"In Arab America: Gender, Cultural Politics, and Activism, Nadine Naber traces the historical, political, and community-building experiences of Arab Americans living in the San Francisco Bay area with impressive attention to the cultural, religious, and generational heterogeneity of her interlocutors...[This book] should be required reading not only in Middle Eastern Studies courses, but also for scholars in Ethnic Studies, Urban Studies, and other interdisciplinary fields that deal with questions of community building, racialization practices, and anti-imperialist struggle."
—Mashriq & Mahjar: Journal of Middle East Migration Studies
"One of the striking features of Naber's research work is not merely her employment of the standard qualitative techniques such as participant observation and intensive interviews, but rather her almost total immersion in the lived reality of her interviewees.

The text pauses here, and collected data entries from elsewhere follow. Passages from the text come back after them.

Relaxed structures: HfSiC2

In HfSiC2, every Hf atom was replaced by Ti or Zr. Each began in the structure of HfSiC2, and the atoms and the lattice relaxed within its symmetry.

ZrSiC2 (R3m), relaxed in LDA (VASP):
{"group": "R3m", "cell": {"a": 3.267, "c": 16.816}, "sites": [["C", "3a", 0, 0, 0.0093], ["C", "3a", 0, 0, 0.4881], ["Si", "3a", 0, 0, 0.3759], ["Zr", "3a", 0, 0, 0.8766]]}

TiSiC2 (R3m), held on the lattice of HfSiC2, relaxed in PBEsol (our DFT code):
{"group": "R3m", "cell": {"a": 3.279, "c": 16.687}, "sites": [["C", "3a", 0, 0, 0.5059], ["C", "3a", 0, 0, 0.9948], ["Si", "3a", 0, 0, 0.6246], ["Ti", "3a", 0, 0, 0.1247]]}

TiSiC2 (R3m), held on the lattice of HfSiC2, relaxed in LDA (VASP):
{"group": "R3m", "cell": {"a": 3.258, "c": 16.617}, "sites": [["C", "3a", 0, 0, 0.0052], ["C", "3a", 0, 0, 0.4942], ["Si", "3a", 0, 0, 0.3752], ["Ti", "3a", 0, 0, 0.8754]]}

This immersion transforms the 'respondents' into her interlocutors and she is no longer perceived as a researcher or outsider to their lived experience."
—Adlai S. Davids, Journal of International Women's Studies
"Arab America: Gender, Cultural Politics, and Activism stands to make a unique contribution to the fields of cultural studies, American studies, Arab American studies, Arab studies and gender studies. It is a pioneer scholarly endeavor that highlights the interplay between politics, gender and society. By focusing on the politics of empire and diaspora through the study of two communities of middle class Arab families and Arab and Muslim activists, Naber offers a dynamic conceptualization to the notion of Arabness in the United States."

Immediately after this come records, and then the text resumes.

Relaxed structures: SrCaSn

In SrCaSn, every Sn atom was replaced by Si or Ge. Each began in the structure of SrCaSn, and the atoms and the lattice relaxed within its symmetry.

SrCaSn (Pnma), relaxed in PBE:
{"group": "Pnma", "cell": {"a": 8.459, "b": 5.189, "c": 9.666}, "sites": [["Ca", "4c", 0.149, 0.25, 0.93], ["Sn", "4c", 0.2356, 0.75, 0.1098], ["Sr", "4c", 0.0218, 0.25, 0.318]]}

SrCaSi (Pnma), relaxed in PBE:
{"group": "Pnma", "cell": {"a": 8.095, "b": 4.936, "c": 9.128}, "sites": [["Ca", "4c", 0.1475, 0.25, 0.9267], ["Si", "4c", 0.2323, 0.75, 0.1063], ["Sr", "4c", 0.0224, 0.25, 0.3214]]}

SrCaGe (Pnma), relaxed in PBE:
{"group": "Pnma", "cell": {"a": 8.151, "b": 4.972, "c": 9.182}, "sites": [["Ca", "4c", 0.1474, 0.25, 0.9267], ["Ge", "4c", 0.2326, 0.75, 0.1062], ["Sr", "4c", 0.0223, 0.25, 0.3216]]}

SrCaGe (Pnma), held on the lattice of SrCaSn, relaxed in PBE:
{"group": "Pnma", "cell": {"a": 8.459, "b": 5.189, "c": 9.666}, "sites": [["Ca", "4c", 0.1426, 0.25, 0.9291], ["Ge", "4c", 0.2329, 0.75, 0.1051], ["Sr", "4c", 0.023, 0.25, 0.3265]]}
Relaxed structures: C16H8N2

In C16H8N2, every H atom was replaced by F or Cl. Each began in the structure of C16H8N2, and the atoms and the lattice relaxed within its symmetry.

C16Cl8N2 (P-1), relaxed in rVV10:
{"group": "P-1", "cell": {"a": 3.718, "b": 9.994, "c": 11.446, "alpha": 107.16, "beta": 90.73, "gamma": 91.72}, "sites": [["C", "2i", 0.2861, 0.6913, 0.8264], ["C", "2i", 0.3013, 0.7084, 0.3929], ["C", "2i", 0.3051, 0.8045, 0.7745], ["C", "2i", 0.3893, 0.5584, 0.7597], ["C", "2i", 0.4045, 0.7806, 0.6538], ["C", "2i", 0.4375, 0.6395, 0.5753], ["C", "2i", 0.4482, 0.6078, 0.4452], ["C", "2i", 0.4634, 0.5275, 0.6312], ["Cl", "2i", 0.1535, 0.7237, 0.976], ["Cl", "2i", 0.2228, 0.9713, 0.8639], ["Cl", "2i", 0.4034, 0.4328, 0.8353], ["Cl", "2i", 0.4672, 0.0758, 0.3917], ["N", "2i", 0.1295, 0.7845, 0.357]]}

C16Cl8N2 (P-1), relaxed in HSE06+D3(BJ):
{"group": "P-1", "cell": {"a": 3.792, "b": 10.061, "c": 11.517, "alpha": 72.57, "beta": 89.09, "gamma": 87.4}, "sites": [["C", "2i", 0.2937, 0.3107, 0.824], ["C", "2i", 0.3067, 0.2961, 0.3955], ["C", "2i", 0.3126, 0.1991, 0.7724], ["C", "2i", 0.3916, 0.4417, 0.7571], ["C", "2i", 0.4054, 0.2228, 0.6525], ["C", "2i", 0.4385, 0.3625, 0.5747], ["C", "2i", 0.4501, 0.3946, 0.4466], ["C", "2i", 0.4647, 0.4721, 0.6295], ["Cl", "2i", 0.1668, 0.2782, 0.9719], ["Cl", "2i", 0.2373, 0.0352, 0.8618], ["Cl", "2i", 0.3962, 0.5655, 0.8302], ["Cl", "2i", 0.4774, 0.9181, 0.3941], ["N", "2i", 0.1422, 0.2226, 0.3606]]}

—Rita Stephen, Mobilization
“[…] Arab America humanizes complex people whose personal stories we rarely read, especially when…we rely only on the American media to inform us.”
“[T]he book’s greatest value lies in Naber’s talent to address culture, religion, kinship and politics as fluid, relational and historically defined domains that span national borders.”

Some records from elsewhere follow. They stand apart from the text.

Relaxed structures: Na5CuAs2

In Na5CuAs2, a fraction x of the Cu atoms was replaced by Li. Every composition used one cell of 16 atoms with 2 of these sites, and the atoms and the lattice relaxed.

Na5CuAs2 (C2/m), relaxed in PBEsol (Quantum ESPRESSO):
{"group": "C2/m", "cell": {"a": 8.693, "b": 5.021, "c": 8.682, "beta": 109.49}, "sites": [["As", "4i", 0.0932, 0.5, 0.7791], ["Cu", "2d", 0, 0.5, 0.5], ["Na", "2a", 0, 0, 0], ["Na", "4i", 0.1275, 0, 0.3825], ["Na", "4i", 0.2194, 0.5, 0.1584]]}

Na5LiAs2 (C2/m), relaxed in PBEsol (Quantum ESPRESSO):
{"group": "C2/m", "cell": {"a": 8.7, "b": 5.025, "c": 9.103, "beta": 108.6}, "sites": [["As", "4i", 0.0937, 0.5, 0.7811], ["Li", "2d", 0, 0.5, 0.5], ["Na", "2a", 0, 0, 0], ["Na", "4i", 0.1173, 0, 0.352], ["Na", "4i", 0.2161, 0.5, 0.1483]]}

“Arab America is a thoughtfully written, meticulously researched work of scholarship, and one of the most important works of Arab American studies to appear in recent years.”
—Journal of American Studies of Turkey
"Researched over twelve years, Naber's ethnography Arab America...provides an intimate history of Arab American identity formation and social justice organizing in the San Francisco Bay Area. Naber's chapters guide the reader through a politically contextualized progression of Arab American history while situating her work in relation to diaspora studies and women of color feminisms."
—Umayyah Cable, New Wave Arab American Studies
"Numerous Arab-Americans have covered themselves in glory in recent years. But that is not the overriding theme of Arab America: Gender, Cultural Politics and Activism. The author, Nadine Naber, associate professor in the Programme in American Culture and the Department of Woman’s Studies at the University of Michigan-Ann Arbor, is interested in the cultural aspects of political activism in the Bay Area, and she is particularly preoccupied with how counter-narratives, embracing sexuality and gender, transcend what she describes as the restrictions and limitations of orientalist and conventional nationalist articulations of self and ground concepts of religion. Naber tackles these themes by scrutinising sympathetically the lives of young Arab-American political activists in the Bay Area of California in and around San Francisco. By doing so, she enunciates the dilemmas of the Diaspora. The author details the personal and political repercussions of these dilemmas in an engaging manner, highlighting the intimate correlation between means and ends."
—Gamal Nkruman, Al-Ahram Weekly
"Through an ethnographic study of life in the San Francisco Bay Area for members of the Arab diaspora, Nadine Naber's Arab America provides a unique and powerful contribution to studies of Arab Americans."
—Karen Culcasi, Antipode
“Arab America is a vital intervention in the growing field of Arab-American studies. At once an historical overview and an ethnographic study, it portrays a complex picture of activism as it negotiates Arabness in America. Organized around the tensions entailed in living on the hyphen of ‘Arab-American’ identity, the text insightfully highlights the dilemmas of a diaspora in an empire deeply embedded in the Middle East. Naber perceptively engages the feminist call for intersectionality in ways that are productive, dynamic and fresh.”